European governments had been concerned that Russia's cut in supplies through its main gas pipeline to Germany would leave countries unable to meet goals to refill storage for winter.
They have managed to build up gas storage steadily by curbing demand, switching from gas to coal for some power plants and increasing imports of LNG.
European gas storage levels were 70.54% full on Aug. 2, surpassing the 5-year average of 70.32%, according to data from Gas Infrastructure Europe released on Aug. 4. The levels were also not far from a 10-year average of around 71.40%.
The European Union aims to refill storage to 80% of capacity by Nov. 1 to provide a buffer for peak demand winter months. The EU has also set interim targets for each country for each month.
Germany, hardest-hit by Russia's reduced gas flows, has set a higher goal for itself and aims to be 95% full by November.
"The EU already surpassed its Sept. 1 interim filling target in early July and is still on pace to reach the Nov. 1 target," said Jacob Mandel, senior associate for commodities at Aurora Energy Research.
Ramped-up LNG imports have helped. The EU imported 21.36 million tonnes of LNG in the first half of 2022, up from 8.21 million tonnes in the same period a year ago, according to ICIS.
In June, for the first time in history, U.S. LNG contributed more gas supply to Europe than pipeline gas from Russia.
However, despite being on track to meet the target, analysts cautioned against complacency and warned that Europe's dependence on Russian gas is far from over.
"Europe remains dependent on two things: how cold the winter will be and how Russian flows will evolve into spring. Uncertainty on both will likely keep prices supported even if inventories keep rising over the coming months," UBS oil analyst Giovanni Staunovo said.
Analysts and industrial experts have warned filling up gas storage to target levels would be impossible if Russia totally cuts supplies through the Nord Stream 1 pipeline to Germany.
Private firms are primarily responsible for storage injections. European governments have offered incentives such as credit lines, loans and subsidies to help them buy gas as prices hit record highs.
The price of the front-month Dutch TTF gas contract , the benchmark for Europe, has almost tripled since the start of the year due to the slowdown of Russian gas deliveries through Nord Stream 1 and a tight global market.
This makes buying wholesale gas a costly enterprise.
"Hypothetically, replacing the North Stream 1 flow over this winter based on the TTF future price for the winter season would cost Europe over 50 billion euros, about 10 times higher than it would have been historically," said Callum Macpherson, head of commodities at Investec.
Simone Tagliapietra, senior fellow at think-tank Bruegel estimates that Europe would have to spend 26 billion euros to fill up gas storage to 80% from current levels.
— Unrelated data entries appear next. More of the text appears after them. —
r2SCAN gives Bi3TaO7 (P-1) an enthalpy of formation of -1.92 eV atom⁻¹.
Experimentally, HfS3 (P21/m) has a density of 5.7 g/cm³. r²SCAN+D4 gives HfS3 (P2_1/m, No. 11) a ρ of 5.52 g/cm³ and a formation energy with respect to competing phases of -32 meV atom⁻¹.
PBE predicts that Na2LiAs (P63/mmc) has an atomic volume of 22.0 Å3/atom.
r²SCAN+rVV10 predicts that chalcopyrite-type CuPN2 has an atomic volume of 9.5 Å3/atom.
r2SCAN predicts that TlNiO3 (R3, No. 146) has a ρ of 9.61 g/cm³ and an E_coh per atom of 3.93 eV atom⁻¹.
HSE06+D3 gives CrGa (Fd-3m, No. 227) a ρ of 6.87 g/cm³.
vdW-DF-cx predicts that TlSmS2 (R-3m) has an enthalpy of formation of -1.52 eV atom⁻¹.
r2SCAN predicts that Th3UO8 (R-3m) has an atomic volume of 14.4 Å3/atom.
r2SCAN gives AlB12C2 (Cm) a largest atomic magnetic moment of 0.20 μ_B, a magnetisation μ_0M of 0.00 T and an energy of the lowest non-ferromagnetic order relative to the ferromagnetic state of -48 meV per magnetic atom.
r²SCAN+rVV10 predicts that orthorhombic RbClO4 has a computed E_g of 6.69 eV.
r²SCAN+rVV10 predicts that La3Bi5Se12 (Cm, No. 8) has a net magnetic moment μ of 0.00 μB/atom.
r²SCAN+rVV10 gives TlAu2I3 (P-42_1m, No. 113) a net magnetic moment μ of 0.00 μB/atom.
r2SCAN gives Co2PdPt2 (I4mm) an atomic volume of 13.7 Å3/atom.
r²SCAN+rVV10 predicts that Ag2PbO2 (C2/c, No. 15) has a ρ of 8.85 g/cm³, a formation energy with respect to competing phases of 1 meV atom⁻¹ and an E_coh per atom of 3.67 eV atom⁻¹.
In the lab, LaVO4 (P21/c) shows a volume of 13.91 Å³/atom (diffraction). r2SCAN gives LaVO4 (I4_1/a, No. 88) (spin-paired calculation) an atomic volume of 13.5 Å3/atom.
r²SCAN+rVV10 gives Cs2PbI2Cl2 (I4/mmm) a ρ of 4.42 g/cm³, a formation energy with respect to competing phases of -7 meV atom⁻¹ and an E_coh per atom of 3.14 eV atom⁻¹.
r²SCAN+rVV10 gives Ra2CaBr6 (P2_1/c, No. 14) a net magnetic moment μ of 0.00 μB/atom.
PBE predicts that CsY2Au2 (I4/mmm) has a net magnetic moment μ of 0.00 μB/atom.
r2SCAN gives MnIr(CN)3 (Cmcm) a ρ of 4.72 g/cm³, an E_coh per atom of 5.90 eV atom⁻¹ and a density of states at the Fermi level of 0.093 per eV per atom.
r²SCAN+rVV10 gives Ca2ThI6 (P3m1, No. 156) an enthalpy of formation of -1.61 eV atom⁻¹.
r²SCAN+D4 predicts that NO3Cl (Cmc2_1, No. 36) has an atomic volume of 16.0 Å3/atom.
PBEsol gives LiAgCu2Se2 (P4/nmm, No. 129) an atomic volume of 16.2 Å3/atom.
Experiment gives BaZrO3 (Pm-3m) a smallest direct gap of 4.89 eV (cubic perovskite, UV-visible transmittance) and a density of 6.26 g/cm³ (cubic, theoretical (X-ray) density). HSE06 gives cubic BaZrO3 a computed direct gap E_g^dir of 4.98 eV, a ρ of 6.23 g/cm³ and a formation energy with respect to competing phases of -48 meV atom⁻¹.
r2SCAN predicts that AuAlS2 (P6_3/mmc, No. 194) has an enthalpy of formation of -0.86 eV atom⁻¹.
r2SCAN predicts that Sc4C3 (I-43d, No. 220) has a ρ of 3.84 g/cm³, a formation energy with respect to competing phases of -56 meV atom⁻¹ and an E_coh per atom of 6.21 eV atom⁻¹.
r2SCAN predicts that Pd(BF4)F3 (P2/c, No. 13) has an energy cost of F2 loss of 1.76 eV per molecule and a mass of F2 liberated in step 1 per unit mass of starting material of 7.6 %.
r2SCAN predicts that Ti4C3S (P3m1, No. 156) (spin-paired calculation) has an enthalpy of formation of -1.17 eV atom⁻¹.
BEEF-vdW gives Ti5As6 (P-31m, No. 162) (compare: mixture) an energy of formation ΔE_f at the BEEF-vdW level of -0.731 eV atom⁻¹, a Bayesian error estimate for the energy of formation (BEEF-vdW) of 0.143 eV atom⁻¹, a spread in the energy relative to the mixture of competing phases of 43 meV atom⁻¹ and an ensemble probability of stability against decomposition into its competing phases of 12 %.
PBE predicts that K3WP3 (C2/m, No. 12) has an atomic volume of 31.7 Å3/atom.
In experiments on NaMnO2 (C2/m), the ordered moment is 2.92 μB (for Mn, neutron powder diffraction). r²SCAN+U gives NaMnO2 (I41/amd) a largest atomic magnetic moment of 3.34 μ_B, a magnetisation μ_0M of 0.00 T, an abs(P(E_F)) of 0.0 % and an energy of the lowest non-ferromagnetic order relative to the ferromagnetic state of -17 meV per magnetic atom.
r²SCAN+U+rVV10 predicts that Ag2CuV2F14 (P21) has an enthalpy of formation of -2.32 eV atom⁻¹.
r²SCAN+rVV10 gives ReNF3 (I-4, No. 82) a ρ of 6.05 g/cm³ and an E_coh per atom of 4.83 eV atom⁻¹.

Aurora's Mandel estimated the total cost of gas injected into EU storage since the introduction of the targets in June is about 19.8 billion euros, assuming that all gas injected into storage has been and will be purchased at spot prices at the Dutch TTF hub.
He expected an extra 35.5 billion euros is now needed to fill EU storage to the targets, bringing the total to over 55 billion euros.
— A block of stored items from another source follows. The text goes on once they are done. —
Computed values

According to GGA-PBEsol, Ga$_{2}$Al$_{2}$P$_{3}$As (space group Pm) (uniaxial strain ∥ [100]: +2.4%) has a longest center-to-vertex distance in the Ga coordination polyhedron of 2.455 Å and an average strain perpendicular to the loading direction of -0.570 %.

According to GGA-PBE, Ga$_{3}$AlO$_{6}$ (space group Cm) (at a pressure of 7.5 GPa) has a longest center-to-vertex distance in the Ga coordination polyhedron of 2.061 Å and a relative volume variation of -4.166 %.

According to GGA-PBE, Ga$_{3}$Al$_{3}$N$_{5}$As (space group Cm) (-1% isotropic strain within the (001) plane) has a longest center-to-vertex distance in the Ga coordination polyhedron of 2.043 Å and a (001) out-of-plane strain of 0.796 %.

At the GGA-PBEsol level, Cu$_{6}$GaPb (space group Pmm2) shows a longest center-to-vertex distance in the Ga coordination polyhedron of 2.814 Å.

According to PBE+D3(BJ), Ga$_{2}$B$_{2}$N$_{3}$P (space group Pmm2) (at a pressure of 6 GPa) has a longest center-to-vertex distance in the Ga coordination polyhedron of 1.959 Å and a relative volume variation of -6.623 %.

According to GGA-PBEsol, InGaAl2N4 (space group Cm) (-1.2% uniaxial strain along [010]) has a longest center-to-vertex distance in the Ga coordination polyhedron of 1.991 Å and an average strain perpendicular to the loading direction of 0.310 %.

"I would also estimate an additional 300 million to 600 million euros for the cost of using the storage," he said.
The cost of filling up the storage could be passed to consumers by ever higher energy bills or through taxation, analysts said.
The European Commission, the EU executive, proposed last month a target for all member states to cut gas use by 15% from Aug. 1 to allow storage to fill more quickly.
EU gas inventories were around 78.81 Bcm, UBS said, still 25 bcm below the level the bank estimates would allow the EU to ride out a complete cut-off of Russian supplies without significant demand-rationing.